== TEXT EXCERPT

LayerVault Simple version control for designers. Try it free.

Revisiting the Activity Feed

The activity feed has been a great component of the LayerVault experience for 6 months now. We find ourselves using it every day to get a quick overview of what the team has been up to. However, one thing that has become apparent over time is that the activity feed is extremely verbose. It’s full of redundant data that makes it difficult to see what’s important at a glance. On top of that, we found that the activity feed skeleton quickly became an unscalable solution due to the sheer number of elements it added to the DOM. So how can we make it better?

Getting Smarter

The bottom line is that the activity feed needed to be significantly smarter. Instead of blindly spitting out each activity item, it would have to do some processing to figure out the best way of displaying the feed data. We spent a day doing research and found a fantastic presentation from Etsy on how they process their activity feed. We decided to use it as a guideline and adapt our own version.

Tackling Information Density

In order to increase information density, the activity feed combines multiple related events into a single story item by batching them together. Activity items are still stored in MySQL, but item generation is very write heavy. This is because not only does each user gets their own copy of each feed item, but we also want the ability to filter feed items based on the current context of the page. This makes it significantly easier to generate the finished feed. Regardless, processing the raw activity feed can be time and resource consuming, so all of this happens in the background outside of the webpage request.

Taming the DOM

Since we’re doing away with the skeleton, the activity feed has to be paginated in a sensible fashion. We can simulate the infinite scroll experience by heavily preloading activity feed data and making sure the server is extremely fast at spitting out activity feed pages. 100% of the time, activity feed HTML is rendered from data stored in Redis. The API call to fetch the activity page is also returned in HTML to lessen client-side processing in Javascript.

What is an Event?

It’s a funny question to ask, but we realized we had to break down what exactly defines an event in the context of LayerVault in order to proceed. We came up with a generic structure that defines every event on the site: every event has a subject, a verb, one or more objects, and some optional extra attributes. The subject is the person performing the event, the verb is the action that subject is taking, and the object is the item with which the action is being performed. This is a complex way of saying we’re making simple English sentences. Thinking about all of this may seem trivial, but it plays a big role in how we’ve structured our code. Rails and Ruby expose some great ways to handle a situation like this.

====

**YOUR GOAL**
List, in order, the section headings that follow "Revisiting the Activity Feed" in the article on the LayerVault activity feed.

== DATASET EXTRACT

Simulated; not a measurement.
{"material": "amorphous Nb₅₇Ti₃₇Ta₆ oxide", "nominal_atomic_percent": {"Nb": 17.19, "O": 69.83, "Ta": 1.81, "Ti": 11.16}, "how_its_cells_were_made": "The learned potential PET-MAD-S 1.6 cooled 6 melts of about 100 atoms (starting temperature 3300 to 3800 K) at 73 to 84 K/ps, with its pressure corrected to DFT's, to 45% of their starting temperature, and then to 300 K in a few ps. VASP, in r²SCAN+rVV10 without spin, then relaxed each glass's atoms and volume at 0 K. Springs kept the hot anions from pairing. So fast a quench leaves more disorder than a real glass has, and the composition may really crystallise or unmix.", "cell": "Number 3 of 5. One cell's values scatter about the glass's.", "atoms_in_the_cell": {"Nb": 17, "O": 67, "Ta": 1, "Ti": 11}, "structure": {"method": "A learned potential's quench, last relaxed in r²SCAN+rVV10 by our DFT code.", "cubic_cell_side_angstrom": 10.784, "positions_angstrom": {"Nb": [[2.09, 3.27, 0.69], [7.92, 5.6, 3.52], [4.46, 0.95, 7.36], [0.58, 1.22, 8.31], [10.68, 8.5, 9.73], [6.14, 8.57, 2.19], [6.3, 6.48, 6.64], [1.59, 10.03, 3.49], [3.81, 6.05, 2.88], [7.94, 3.09, 0.66], [10.16, 3.52, 5.99], [2.79, 9.48, 8.98], [0.17, 6.44, 3.59], [5.0, 2.78, 2.67], [9.2, 6.82, 7.46], [10.1, 0.78, 4.64], [4.22, 3.92, 8.52]], "O": [[9.61, 5.17, 4.57], [4.61, 0.04, 5.62], [1.64, 10.53, 1.55], [5.08, 9.81, 1.23], [9.67, 2.55, 4.32], [10.55, 6.37, 9.34], [9.16, 1.78, 1.06], [3.81, 7.86, 9.47], [0.77, 1.61, 10.2], [8.73, 8.27, 8.93], [0.79, 10.1, 8.85], [7.96, 4.1, 2.49], [10.34, 5.27, 7.08], [2.51, 0.76, 7.76], [6.06, 9.66, 3.91], [9.93, 7.53, 0.62], [3.07, 3.15, 9.83], [0.93, 2.33, 1.81], [4.65, 10.2, 8.33], [7.89, 9.28, 2.12], [3.61, 2.74, 3.98], [5.22, 7.92, 5.97], [0.45, 8.37, 2.92], [2.07, 6.55, 2.92], [0.49, 3.18, 8.0], [9.21, 7.18, 3.17], [6.2, 1.8, 3.78], [8.68, 4.83, 0.13], [10.1, 9.91, 0.3], [9.53, 0.92, 8.36], [4.62, 7.76, 3.39], [3.14, 10.76, 10.31], [10.22, 10.68, 2.78], [7.23, 10.76, 8.99], [0.78, 6.85, 5.33], [6.62, 8.13, 0.07], [3.69, 2.94, 6.79], [3.49, 10.29, 3.16], [6.14, 7.71, 8.41], [1.61, 8.25, 10.22], [0.05, 1.52, 6.29], [2.52, 8.78, 4.76], [7.71, 5.8, 7.94], [3.67, 1.9, 1.45], [0.84, 4.45, 10.45], [1.23, 3.88, 5.32], [8.66, 2.95, 6.89], [0.01, 5.25, 2.06], [5.23, 2.31, 8.58], [6.88, 6.78, 2.48], [6.81, 5.51, 5.05], [7.76, 2.71, 9.58], [5.09, 5.24, 7.22], [6.47, 1.18, 6.71], [8.34, 0.16, 5.01], [1.32, 0.91, 4.14], [5.16, 5.09, 9.78], [0.0, 8.09, 7.64], [4.61, 6.86, 1.14], [2.99, 4.53, 1.62], [2.54, 5.09, 8.12], [6.22, 2.57, 1.1], [2.56, 8.8, 7.25], [0.2, 9.73, 5.24], [3.68, 5.4, 4.67], [8.19, 7.54, 6.14], [5.27, 4.57, 2.8]], "Ta": [[5.19, 6.93, 10.15]], "Ti": [[7.81, 1.6, 8.17], [6.53, 0.46, 4.94], [4.38, 9.06, 4.81], [3.53, 0.05, 1.31], [3.0, 3.81, 5.29], [9.66, 8.9, 1.97], [1.13, 8.45, 6.14], [10.22, 5.64, 0.37], [7.12, 9.01, 9.26], [0.04, 0.89, 1.02], [0.85, 4.9, 8.55]]}}, "density": {"method": "The volume that VASP's r²SCAN+rVV10 gave after the learned potential's quench.", "known_error": "It was 4% from the measured density (root mean square) in 45 oxide glasses and dense films.", "g_per_cm3": 4.45}, "thermal_conductivity": {"method": "Calculated by the harmonic theory of Allen and Feldman, in r²SCAN+rVV10 without spin, by our plane-wave PAW DFT code. That relaxed the cell's atoms again at its volume, to 0.003 eV/Å, and found its force constants by perturbation theory, at 500 eV and Γ. They were interpolated to 4×4×4 wavevectors, with the long-ranged forces of the Born charges. A mode's diffusivity sums its couplings to the others by the heat flux, and we gave that sum's delta function a Gaussian's standard deviation of 1.2 meV, which is four spacings of the lower half of the modes. The modes have Bose–Einstein statistics, and the structure is frozen at every temperature. Anharmonicity, the long free paths of sound waves, any electrons' heat and a film's interfaces are left out.", "known_error": "It usually reads low, and it failed its check on films. For about 55 bulk oxide glasses at room temperature, it gave a median 0.8 of the measured value, and 0.65 to 1.1 for eight in ten. About a quarter of those were measured as diffusivities, which we multiplied by our own heat capacities. For 19 oxide and nitride films the median was 0.8 too, but that range was 0.5 to 1.6, and it predicted the changes between one laboratory's films no better than assuming none. In–Zn and In–Ga–Zn oxides read 0.45 to 0.75, and no oxide of Hf or Zr could be checked. Other temperatures are nearly unchecked, and the cold values can be much lower still, as Si₃N₄'s was at 100 K.", "at_300_k_w_per_m_k": 0.933, "along_x_y_and_z_at_300_k_w_per_m_k": [0.96, 0.893, 0.946], "by_temperature_w_per_m_k": {"100 K": 0.445, "150 K": 0.633, "200 K": 0.768, "250 K": 0.864, "300 K": 0.933, "400 K": 1.02, "500 K": 1.07, "600 K": 1.11}}, "dielectric_response": {"method": "Perturbation theory in r²SCAN+rVV10 by our DFT code, on a shifted 2×2×2 mesh, with the ions' part from the harmonic modes at Γ. One soft mode can dominate that part in a cell.", "known_error": "These weren't themselves checked against measurements. In 356 oxide cells both constants were a median 2% above those of a method in VASP, whose static constant erred by about 25% against measured oxides. That one was 1.6 to 1.8 times too high for five of nine films with much La or Zr, and only 0.4 to 0.6 of the four highest measured constants, those of Nb₂O₅, SrTa₂O₆, LaLuO₃ and a bismuth borate.", "electronic_dielectric_constant": 5.11, "static_dielectric_constant": 32.4, "mean_born_charges_e": {"Nb": 6.65, "O": -2.66, "Ta": 5.97, "Ti": 5.41}}, "notes_on_the_results": {"remarks": ["One melt gave no relaxation. The relaxation stalled."]}, "run_times": ["r²SCAN+rVV10 relaxation, perturbation theory with a field and Allen–Feldman sums in our DFT code (96 atoms): 487 s on 16 vCPUs (AMD EPYC)."]}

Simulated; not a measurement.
{"formula": "BN", "space_group": "P6_3/mmc", "property": "Seebeck coefficient against doping and temperature", "of": {"carriers": "holes"}, "method": {"name": "Boltzmann equation at a constant relaxation time, on HSE06's bands with spin–orbit coupling, as our own script fitted them to its levels and r²SCAN's", "program": "The DFT code and BoltzTraP2 26.3.1"}, "notes": ["BoltzTraP2 interpolated the bands from 191 k-points that symmetry leaves distinct, and misses further points near the edges by about 3 meV.", "Each mass is that of one parabolic band with as many holes and the same conductivity or Seebeck coefficient.", "The values without an axis are for grains of all orientations side by side.", "While one sign of carrier conducts, the coefficient depends on how the relaxation time changes with energy, and not on its length. The second set of values has scattering in proportion to the density of states, which in doped crystals missed measurements by more, nearly always falling short, and sometimes had the wrong sign.", "Doping only moves the Fermi level in the static crystal's bands, which is crude at 10²¹ per cm³. Phonon drag and polarons are left out, and whether the crystal can be so doped or so heated isn't calculated.", "The remaining notes are on the crystal's structure and ground state.", "A crystal with this formula and space group has been made, but this one began from another, predicted structure, and needn't have the same arrangement of atoms.", "The gap in r²SCAN+rVV10 is typically 20 to 30% too narrow, by our tests."], "caution": "Some of these results are doubtful; see the notes after them.", "values": {"net_doping_per_cm3": [1e+18, 1e+19, 1e+20, 1e+21], "seebeck_coefficient_microvolt_per_K": {"300 K": [706, 507, 309, 114], "600 K": [765, 566, 368, 170], "900 K": [800, 601, 403, 205]}, "seebeck_coefficient_with_scattering_by_density_of_states_microvolt_per_K": {"300 K": [704, 506, 308, 112], "600 K": [760, 561, 363, 163], "900 K": [791, 592, 394, 195]}, "seebeck_coefficient_by_axis_microvolt_per_K": {"a": {"300 K": [705, 507, 309, 114], "600 K": [764, 566, 367, 169], "900 K": [799, 601, 402, 204]}, "c": {"300 K": [723, 525, 326, 126], "600 K": [779, 581, 382, 182], "900 K": [815, 617, 418, 219]}}, "conductivity_over_relaxation_time_1e18_per_ohm_m_s": {"300 K": [0.023, 0.23, 2.4, 25], "600 K": [0.025, 0.25, 2.5, 25], "900 K": [0.025, 0.25, 2.5, 25]}, "conductivity_over_relaxation_time_by_axis_1e18_per_ohm_m_s": {"a": {"300 K": [0.034, 0.34, 3.4, 36], "600 K": [0.035, 0.35, 3.6, 36], "900 K": [0.036, 0.36, 3.6, 37]}, "c": {"300 K": [0.0024, 0.024, 0.24, 2.8], "600 K": [0.0028, 0.028, 0.29, 3.1], "900 K": [0.0031, 0.031, 0.31, 3.3]}}, "fermi_level_below_the_valence_band_top_eV": {"300 K": [-0.15, -0.1, -0.03, 0.06], "600 K": [-0.35, -0.23, -0.11, 0.04], "900 K": [-0.56, -0.38, -0.2, 0.01]}, "conductivity_mass_in_electron_masses": {"300 K": [1.2, 1.2, 1.2, 1.1], "600 K": [1.1, 1.1, 1.1, 1.1], "900 K": [1.1, 1.1, 1.1, 1.1]}, "seebeck_mass_in_electron_masses": {"300 K": [5.2, 5.2, 5.1, 4.2], "600 K": [4.1, 4.1, 4.0, 3.7], "900 K": [3.6, 3.6, 3.5, 3.3]}, "highest_power_factor_over_relaxation_time_1e10_W_per_m_K2_s": {"300 K": 35, "600 K": 73, "900 K": 110}, "doping_at_that_power_factor_per_cm3": {"300 K": 5e+20, "600 K": 1e+21, "900 K": 1e+21}, "seebeck_coefficient_at_that_power_factor_microvolt_per_K": {"300 K": 165, "600 K": 170, "900 K": 205}, "gap_of_these_bands_eV": 4.87}, "structure": {"cell": {"a": 2.5, "c": 6.587}, "sites": [["B", "2b", 0, 0, 0.25], ["N", "2c", "1/3", "2/3", 0.25]], "relaxed_in": "r²SCAN+rVV10", "starting_structure": "a calculated one from the Alexandria database"}, "ground_state": {"method": "r²SCAN+rVV10", "program": "dft", "energy_above_hull_meV_per_atom": 0, "magnetic_order": "none"}, "notes_on_the_results": {"notes": ["The bands are r²SCAN's, corrected by a fit to HSE06's own levels at 68 k-points. Near the edges the fit misses a point that is left out of it by about 1 meV, on average.", "The bands have a gap of 4.87 eV, against a gap of 4.16 eV in r²SCAN with spin–orbit coupling.", "Within 0.3 eV of their top, the valence bands have maxima at a point near k = (0.32, 0.32, 0) (2 valleys) and at H (2 valleys, 0.02 eV lower). Here k is in the reciprocal axes of the conventional cell. Valleys with a barrier of under 15 meV between them count as one.", "The highest power factor is sought among the dopings of 10¹⁷ to 10²¹ per cm³ that give the coefficient the carriers' own sign, and leave the Fermi level within 0.5 eV of the gap. At 600 and 900 K it is still rising at one of those limits."], "on_the_method": {"known_error": "In our only tests with gaps over 1 eV in r²SCAN, on three oxides and TiCoSb, whose gaps reach 2.2 eV, it fell short of all 14 measured coefficients, typically by a third."}}, "run_times": {"this_property": ["r²SCAN single point, 2 runs (4 atoms): 3 s (324 k-points) and 4 s (1,350 k-points) on 4 vCPUs (AMD EPYC).", "r²SCAN single point with band energies, 4 runs (4 atoms, 324 k-points): from 3 s (bands at 15 k-points) to 5 s (bands at 158 k-points) on 4 vCPUs (AMD EPYC), summing to 15 s.", "r²SCAN+SOC single point with band energies, 4 runs (4 atoms, 324 k-points): from 5 s (bands at 18 k-points) to 9 s (bands at 93 k-points) on 4 vCPUs (AMD EPYC), summing to 30 s.", "Gaussian-process model of a hybrid's correction to the bands, 3 runs: 1 to 2 s each on 4 vCPUs (AMD EPYC), summing to 5 s.", "HSE06+SOC single point with band energies, 2 runs (4 atoms, 192 k-points, light settings): 14 s (bands at 28 k-points) and 14 s (bands at 20 k-points) on 16 vCPUs (AMD EPYC).", "BoltzTraP2, band interpolation and Boltzmann transport (4 atoms, 4 bands, 191 irreducible k-points): 13 s on 4 vCPUs (AMD EPYC).", "BoltzTraP2, band interpolation and search for valleys (4 atoms, 4 bands, 191 irreducible k-points): 8 s on 4 vCPUs (AMD EPYC).", "Together these used 13 vCPU-minutes."]}}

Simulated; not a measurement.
{"series": "The ions of As(NHMe)X2, in the gas", "what_changes": "the ligand X", "about": "These values are gathered from the members' own records, and the series may have further members that aren't given here. A pair of members is compared in the methods that have both. The methods disagree on it if two put it in opposite orders, each by more than any stated margin, and it's otherwise too close to tell if one is within that margin. Signs are counted likewise. A percentage is null where the mean size is within the margin. Agreement between methods doesn't show that they're right.", "quantities": [{"quantity": "the vertical ionisation energy, in eV", "methods_and_checks": ["Single points in PySCF, in a triple-zeta basis with diffuse functions (quadruple zeta for CCSD(T)), on ωB97X-D3(BJ) structures, with a shared spin–orbit shift and, unless the value is vertical, zero-point energy. A member may never have been made. The check that follows covers only the members that are marked as within it. On 58 measured vertical ionisation energies of main-group molecules (all closed-shell, and mostly halides, hydrides and organics), ωB97M-V is off by a mean of 0.14 eV (1.3%), which passes the limit of 3% that was set beforehand, as do its trends."], "members": [{"member": "AsH2(NHMe) (X = H)", "ωB97M-V": 9.12, "PBE0-D3(BJ)": 9.0, "r²SCAN-D4": 8.92, "B2GP-PLYP-D3(BJ)": 9.14, "CCSD(T)": 9.21}, {"member": "AsMe2(NHMe) (X = Me)", "ωB97M-V": 8.57, "PBE0-D3(BJ)": 8.38, "r²SCAN-D4": 8.26, "B2GP-PLYP-D3(BJ)": 8.61, "CCSD(T)": 8.7}, {"member": "AsCl2(NHMe) (X = Cl)", "ωB97M-V": 9.79, "PBE0-D3(BJ)": 9.61, "r²SCAN-D4": 9.45, "B2GP-PLYP-D3(BJ)": 9.8, "CCSD(T)": 9.88}], "agreement": {"margin": 0.05, "all methods": {"on_each_member's_sign": {"agree": 3, "disagree": 0}, "on_each_pair's_order": {"agree": 3, "disagree": 0}}, "PBE0-D3(BJ) against ωB97M-V": {"on_each_member's_sign": {"agree": 3, "disagree": 0}, "on_each_pair's_order": {"agree": 3, "disagree": 0}, "mean_difference": -0.163, "mean_absolute_difference_as_percent_of_the_mean_size": 1.8, "mean_absolute_difference_in_changes_between_members_as_percent_of_their_mean_size": 5.7}, "r²SCAN-D4 against ωB97M-V": {"on_each_member's_sign": {"agree": 3, "disagree": 0}, "on_each_pair's_order": {"agree": 3, "disagree": 0}, "mean_difference": -0.283, "mean_absolute_difference_as_percent_of_the_mean_size": 3.1, "mean_absolute_difference_in_changes_between_members_as_percent_of_their_mean_size": 11.5}, "B2GP-PLYP-D3(BJ) against ωB97M-V": {"on_each_member's_sign": {"agree": 3, "disagree": 0}, "on_each_pair's_order": {"agree": 3, "disagree": 0}, "mean_difference": 0.0233, "mean_absolute_difference_as_percent_of_the_mean_size": 0.3, "mean_absolute_difference_in_changes_between_members_as_percent_of_their_mean_size": 2.5}, "CCSD(T) against ωB97M-V": {"on_each_member's_sign": {"agree": 3, "disagree": 0}, "on_each_pair's_order": {"agree": 3, "disagree": 0}, "mean_difference": 0.103, "mean_absolute_difference_as_percent_of_the_mean_size": 1.1, "mean_absolute_difference_in_changes_between_members_as_percent_of_their_mean_size": 3.3}}}, {"quantity": "the adiabatic ionisation energy, in eV", "methods_and_checks": ["Single points in PySCF, in a triple-zeta basis with diffuse functions (quadruple zeta for CCSD(T)), on ωB97X-D3(BJ) structures, with a shared spin–orbit shift and, unless the value is vertical, zero-point energy. A member may never have been made. The check that follows covers only the members that are marked as within it. On 34 measured adiabatic ionisation energies of main-group molecules (mostly small hydrides, halides and alkyls, and none of Ga, In, Sn or Zn), ωB97M-V is off by a mean of 0.16 eV (1.6%), which passes the limit of 3% that was set beforehand, as do its trends."], "members": [{"member": "AsH2(NHMe) (X = H)", "ωB97M-V": 8.23, "PBE0-D3(BJ)": 8.07, "r²SCAN-D4": 7.99, "B2GP-PLYP-D3(BJ)": 8.2, "CCSD(T)": 8.3}, {"member": "AsMe2(NHMe) (X = Me)", "ωB97M-V": 7.57, "PBE0-D3(BJ)": 7.39, "r²SCAN-D4": 7.33, "B2GP-PLYP-D3(BJ)": 7.49, "CCSD(T)": 7.63}, {"member": "AsCl2(NHMe) (X = Cl)", "ωB97M-V": 8.96, "PBE0-D3(BJ)": 8.81, "r²SCAN-D4": 8.72, "B2GP-PLYP-D3(BJ)": 8.97, "CCSD(T)": 9.05}], "agreement": {"margin": 0.05, "all methods": {"on_each_member's_sign": {"agree": 3, "disagree": 0}, "on_each_pair's_order": {"agree": 3, "disagree": 0}}, "PBE0-D3(BJ) against ωB97M-V": {"on_each_member's_sign": {"agree": 3, "disagree": 0}, "on_each_pair's_order": {"agree": 3, "disagree": 0}, "mean_difference": -0.163, "mean_absolute_difference_as_percent_of_the_mean_size": 2.0, "mean_absolute_difference_in_changes_between_members_as_percent_of_their_mean_size": 2.2}, "r²SCAN-D4 against ωB97M-V": {"on_each_member's_sign": {"agree": 3, "disagree": 0}, "on_each_pair's_order": {"agree": 3, "disagree": 0}, "mean_difference": -0.24, "mean_absolute_difference_as_percent_of_the_mean_size": 2.9, "mean_absolute_difference_in_changes_between_members_as_percent_of_their_mean_size": 0.0}, "B2GP-PLYP-D3(BJ) against ωB97M-V": {"on_each_member's_sign": {"agree": 3, "disagree": 0}, "on_each_pair's_order": {"agree": 3, "disagree": 0}, "mean_difference": -0.0333, "mean_absolute_difference_as_percent_of_the_mean_size": 0.5, "mean_absolute_difference_in_changes_between_members_as_percent_of_their_mean_size": 6.5}, "CCSD(T) against ωB97M-V": {"on_each_member's_sign": {"agree": 3, "disagree": 0}, "on_each_pair's_order": {"agree": 3, "disagree": 0}, "mean_difference": 0.0733, "mean_absolute_difference_as_percent_of_the_mean_size": 0.9, "mean_absolute_difference_in_changes_between_members_as_percent_of_their_mean_size": 2.2}}}, {"quantity": "the peak of the total cross section for ionisation by electrons, in Å²", "methods_and_checks": ["The binary-encounter-Bethe (BEB) model, on Hartree–Fock orbitals from PySCF, with core potentials beyond Ne. The check that follows covers only the members that are marked as within it. On 21 measured peak cross sections of main-group molecules (organics, etchants and a few radicals), BEB is off by a mean of 1.41 Å² (15.7%), which passes the limit of 20% that was set beforehand, as do its trends."], "members": [{"member": "AsH2(NHMe) (X = H)", "BEB": 9.92}, {"member": "AsMe2(NHMe) (X = Me)", "BEB": 15.0}, {"member": "AsCl2(NHMe) (X = Cl)", "BEB": 14.6}]}, {"quantity": "the mean static electronic polarisability, in Å³", "methods_and_checks": ["ωB97M-V without its VV10 term, in PySCF, with all electrons in x2c-TZVPPall and diffuse functions. The polarisability is the electronic part alone, from the dipole in small static fields. The check that follows covers only the members that are marked as within it. On 16 measured polarisabilities (of hydrides, halides, three metallocenes and OsO4), ωB97M-V is off by a mean of 0.31 Å³ (3.6%), which passes the limit of 6% that was set beforehand, as do its trends."], "members": [{"member": "AsH2(NHMe) (X = H)", "ωB97M-V": 8.28}, {"member": "AsMe2(NHMe) (X = Me)", "ωB97M-V": 12.0}, {"member": "AsCl2(NHMe) (X = Cl)", "ωB97M-V": 12.1}]}]}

====

**ANSWER BOX**
- Getting Smarter
- Tackling Information Density
- Taming the DOM
- What is an Event?